But I’ve just about managed it, and here’s thirteen new songs worth hearing (as usual, over a variety of styles and sounds).


A quick explanation for new readers (hi there!): my Tuesday Ten series has been running since March 2007, and each month features at least ten new songs you should hear – and in between those monthly posts, I feature songs on a variety of subjects, with some of the songs featured coming from suggestion threads on Facebook.

Feel free to get involved with these – the more the merrier, and the breadth of suggestions that I get continues to astound me. Otherwise, as usual, if you’ve got something you want me to hear, something I should be writing about, or even a gig I should be attending, e-mail me or drop me a line on Facebook (details below).


/Track of the Month

/Laibach
/Allgorhythm (feat. Wiyaala)
/MUSICK


Laibach are back with their first new album of original material since SPECTRE, amazingly, and it appears that this time around, they are aiming for the pop charts. No, really. They’ve brought in collaborators including electro-pop king Richard X, made it clear their influences this time are 90s Eurodance, J-Pop and K-Pop, and the lead single proves that they aren’t fucking kidding.

The song is pure, summery Eurodance – all big synth hooks, four-to-the-floor beats, and the spectacular vocal assistance of Ghanian pop artist Wiyaala (“The Lion of Africa”) – but as is usual with Laibach, there’s more going on here. Much, much more.

Sure, at first glance, this is Laibach going pop (with some style), but it’s also intriguingly insidious. The lyrics tackle the complex issues around algorithm use in music promotion, where your “tailored” playlists are slaves to algorithms that are used to “promote” music you may like, based on previous listening, but also that this can also be affected in other ways (promoting music services are paid to do, and suchlike). As a result, I can’t help but feel that Laibach have tailored this song to exactly work in this algorithmic world: with a guest vocalist that has a completely different reach to them, lyrics that tick certain boxes, and a sound that perhaps has a universal appeal.

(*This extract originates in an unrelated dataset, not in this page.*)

Within r2SCAN+rVV10, one Ni atom on a free-standing trigonal-prismatic (1H) WSe2 monolayer with two adjacent Se top-bottom pairs missing (in the ground-state configuration) is found to have a vertical distance from the sheet midplane of 1.12 angstrom, a net atomic charge of Ni from Bader analysis of -0.22 e, a Hirshfeld-partitioned spin magnetization on Ni of 0.00 Bohr magnetons, a total spin moment of the cell of 0 Bohr magnetons, a minimum Ni–Se separation of 2.32 angstrom and a minimum Ni–W separation of 2.35 angstrom. single cesium adatom on suspended monolayer TiS2 (1T polytype) without defects (as adsorbed) was studied in r2SCAN+rVV10 (remark: this method missed its lab check), where its vertical distance from the sheet midplane equals 4.12 angstrom. Within r2SCAN+rVV10, single Ti atom on suspended 1H-MoS2 monolayer with a nearest opposite-face pair of S vacancies at 6% biaxial tension (as adsorbed) (remark: this method missed its lab check) is found to have a vertical distance from the sheet midplane of 1.58 angstrom. single potassium atom on free-standing graphene with a divacancy whose 4 rim carbons each carry one H (as adsorbed) was studied in r2SCAN+rVV10 (remark: this method missed its lab check), where its vertical distance from the sheet midplane equals 2.54 angstrom. Within r2SCAN+rVV10, Bi adatom on suspended graphene with a 5-7 tilt grain boundary (misorientation angle 21.8°) (at the saddle point for penetration through the sheet) is found to have a vertical distance from the sheet midplane of 0.04 angstrom, a net atomic charge of Bi from Bader analysis of 1.41 e, a Hirshfeld-partitioned spin magnetization on Bi of 0.29 Bohr magnetons, a total spin moment of the cell of 0.98 Bohr magnetons, a minimum Bi–C separation of 2.06 angstrom and a distortion energy of the sheet of 12.81 eV. Within r2SCAN+rVV10, Mn single atom on pristine GaS monolayer, free-standing (at the saddle point for penetration through the sheet) is found to have a vertical distance from the sheet midplane of 0.98 angstrom, a net atomic charge of Mn from Bader analysis of 0.60 e, a Hirshfeld-partitioned spin magnetization on Mn of 3.12 Bohr magnetons, a total spin moment of the cell of 3 Bohr magnetons, a minimum Mn–Ga separation of 2.27 angstrom and a minimum Mn–S separation of 2.40 angstrom. Within r2SCAN+rVV10, one yttrium atom on free-standing monolayer 1H-WS2 with a vacancy of one tungsten and all its six sulfur neighbours (as adsorbed) (remark: this method missed its lab check) is found to have a vertical distance from the sheet midplane of 1.08 angstrom. isolated Pt atom on free-standing monolayer 1H-MoS2 containing a tilt grain boundary of misorientation angle 21.8° made of 5- and 7-membered rings with S-S homoelemental bonds (at the saddle point for penetration through the sheet) was studied in r2SCAN+rVV10, where its vertical distance from the sheet midplane equals 0.66 angstrom, its net atomic charge of Pt from Bader analysis equals -0.12 e, its Hirshfeld-partitioned spin magnetization on Pt equals 0.16 Bohr magnetons, its total spin moment of the cell equals 0 Bohr magnetons, its minimum Pt–S separation equals 2.24 angstrom and its minimum Pt–Mo separation equals 2.65 angstrom. Within r2SCAN+rVV10, one Cu atom on free-standing nanoporous graphene with a H-terminated one-ring pore (6 C atoms removed, 6 rim atoms each bonded to one H) (at the saddle point for penetration through the sheet) (remark: the top is a crossing of two electronic states) is found to have a vertical distance from the sheet midplane of 0.13 angstrom, a net atomic charge of Cu from Bader analysis of 0.51 e, a minimum Cu–H separation of 1.82 angstrom, a minimum Cu–C separation of 1.98 angstrom and a distortion energy of the sheet of 1.85 eV. Within rev-vdW-DF2, one Zr atom on free-standing pristine monolayer 1H-TaS2 (where it lands) (remark: the same calculation in r2SCAN+rVV10 missed its lab check) is found to have a vertical distance from the sheet midplane of 2.48 angstrom. Within r2SCAN+rVV10, one Xe atom on free-standing monolayer h-BN with a four-atom hole (one N and its three neighbours) whose 6 rim atoms are replaced by O (at the transition state for permeation) is found to have a distance d from the membrane midplane of 0.10 angstrom, a lateral distance from the defect center of 0.06 angstrom, a net atomic charge of Xe from Bader analysis of 0.06 e, a distance d(Xe–O) from the guest Xe to the sheet's closest O of 2.79 angstrom, a pore expansion (mean in-plane displacement of the nearest atoms away from the guest) of 0.15 angstrom and a greatest distance by which a membrane atom is displaced of 0.94 angstrom. Within r2SCAN+rVV10, single rhenium adatom on suspended monolayer PtS2 (1T polytype) without defects (in the ground-state configuration) is found to have a vertical distance from the sheet midplane of 0.53 angstrom, a net atomic charge of Re from Bader analysis of 1.22 e, a Hirshfeld-partitioned spin magnetization on Re of 0.47 Bohr magnetons, a total spin moment of the cell of 1 Bohr magnetons, a minimum Re–S separation of 2.21 angstrom and a minimum Re–Pt separation of 2.54 angstrom. Within r2SCAN+rVV10, one Ru atom on a free-standing trigonal-prismatic (1H) WS2 monolayer with two adjacent S top-bottom pairs missing (as adsorbed) (remark: this method missed its lab check) is found to have a vertical distance from the sheet midplane of 1.94 angstrom. Within r2SCAN+rVV10, one He atom on free-standing monolayer 1H-WSe2 with two Se vacancies, one in each face and as close as they can be (physisorbed) is found to have a distance d from the membrane midplane of 3.99 angstrom, a lateral distance from the defect center of 0.04 angstrom, a net atomic charge of He from Bader analysis of -0.01 e, a distance d(He–W) from the guest He to the sheet's closest W of 4.30 angstrom, a distance d(He–Se) from the guest He to the sheet's closest Se of 3.91 angstrom and a greatest distance by which a membrane atom is displaced of 0.00 angstrom. Within r2SCAN+rVV10, Pd single atom on pristine GaS monolayer, free-standing (as adsorbed) (remark: this method missed its lab check) is found to have a vertical distance from the sheet midplane of 3.49 angstrom. Within r2SCAN+rVV10, one Mn atom on suspended single-layer 1T-PtS2 with a closest-spaced pair of V_S, one per face (as adsorbed) (remark: this method missed its lab check) is found to have a vertical distance from the sheet midplane of 1.41 angstrom. Within r2SCAN+rVV10, single lithium atom on free-standing graphene with a divacancy whose 4 rim carbons each carry one H (as adsorbed) (remark: this method missed its lab check) is found to have a vertical distance from the sheet midplane of 1.66 angstrom. Within r2SCAN+rVV10, free-standing h-BN monolayer with one B vacancy and one Mn adatom, at 2% biaxial tensile strain (at the saddle point for penetration through the sheet) is found to have a vertical distance from the sheet midplane of 0.00 angstrom, a net atomic charge of Mn from Bader analysis of 1.51 e, a Hirshfeld-partitioned spin magnetization on Mn of 3.55 Bohr magnetons, a total spin moment of the cell of 4 Bohr magnetons, a minimum Mn–N separation of 1.79 angstrom and a distortion energy of the sheet of 0.74 eV. one Cs atom on free-standing graphene with a four-atom hole (one C and its three neighbours) whose 6 rim atoms each carry one H (at the transition state for passing through) was studied in r2SCAN+rVV10, where its vertical distance from the sheet midplane equals 0.48 angstrom, its net atomic charge of Cs from Bader analysis equals 0.81 e, its Hirshfeld-partitioned spin magnetization on Cs equals 0.03 Bohr magnetons, its total spin moment of the cell equals 1 Bohr magnetons, its minimum Cs–H separation equals 2.45 angstrom and its minimum Cs–C separation equals 2.83 angstrom. Within r2SCAN+rVV10, a single Na atom adsorbed on a free-standing 1H-MoS2 monolayer containing one substitutional Nb at one Mo site (at the saddle point for penetration through the sheet) is found to have a vertical distance from the sheet midplane of 0.00 angstrom, a net atomic charge of Na from Bader analysis of 0.73 e, a Hirshfeld-partitioned spin magnetization on Na of 0.00 Bohr magnetons, a total spin moment of the cell of 0 Bohr magnetons, a minimum Na–Nb separation of 2.20 angstrom and a minimum Na–Mo separation of 2.25 angstrom. Within r2SCAN+rVV10, single iridium adatom on suspended monolayer HfSe2 (1T polytype) without defects (at the saddle point for penetration through the sheet) is found to have a vertical distance from the sheet midplane of 0.00 angstrom, a net atomic charge of Ir from Bader analysis of -0.65 e, a Hirshfeld-partitioned spin magnetization on Ir of 0.38 Bohr magnetons, a total spin moment of the cell of 1 Bohr magnetons, a minimum Ir–Se separation of 2.33 angstrom and a minimum Ir–Hf separation of 2.48 angstrom. an isolated Ti atom on suspended single-layer h-BN containing a hexavacancy (one hexagonal ring removed) (as adsorbed) was studied in r2SCAN+rVV10 (remark: this method missed its lab check), where its vertical distance from the sheet midplane equals 0.00 angstrom. single Ir atom on freestanding pristine monolayer 1H-MoS2 (as adsorbed) was studied in r2SCAN+rVV10 (remark: this method missed its lab check), where its vertical distance from the sheet midplane equals 2.65 angstrom. Within r2SCAN+rVV10, one Fe atom on free-standing pristine monolayer 1T-HfSe2 (where it lands) (remark: this method missed its lab check) is found to have a vertical distance from the sheet midplane of 1.97 angstrom.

Christ only knows what else Laibach have in store for us this year…


/Converter
/descent into hell
/the last four things


Who knew that in 2026, there would be more unreleased Converter material? Seemingly reworked and/or completed by Daniel Myer in his Architect guise (official description is “original songs by scott sturgis. dismantled, deformed, destroyed, constructed, inspired and built by daniel myer / architect”), this EP is unmistakably the core work of Scott Sturgis, that’s for sure, but perhaps with some of the more brutal edge of the Converter sound pared away.

Which, when you think about it, tracks with how the short period of original Converter activity went. Shock Front and Blast Furnace remain gold standards for sheer, visceral power in rhythmic noise music, and later releases Exit ritual and expansion pack 2.0 saw Sturgis investigating more thoughtful textures, not that they were any less forbidding.

Make no mistake, though, the last four things is still not going to convert those put off by his original work (my wife included, I’m sure). The pick of the release is descent into hell, perhaps the closest to the nastiness of old. The rhythm hits like machine-gun fire, strafing across the mix with distorted synths and FX making for a forbidding, overwhelming listen.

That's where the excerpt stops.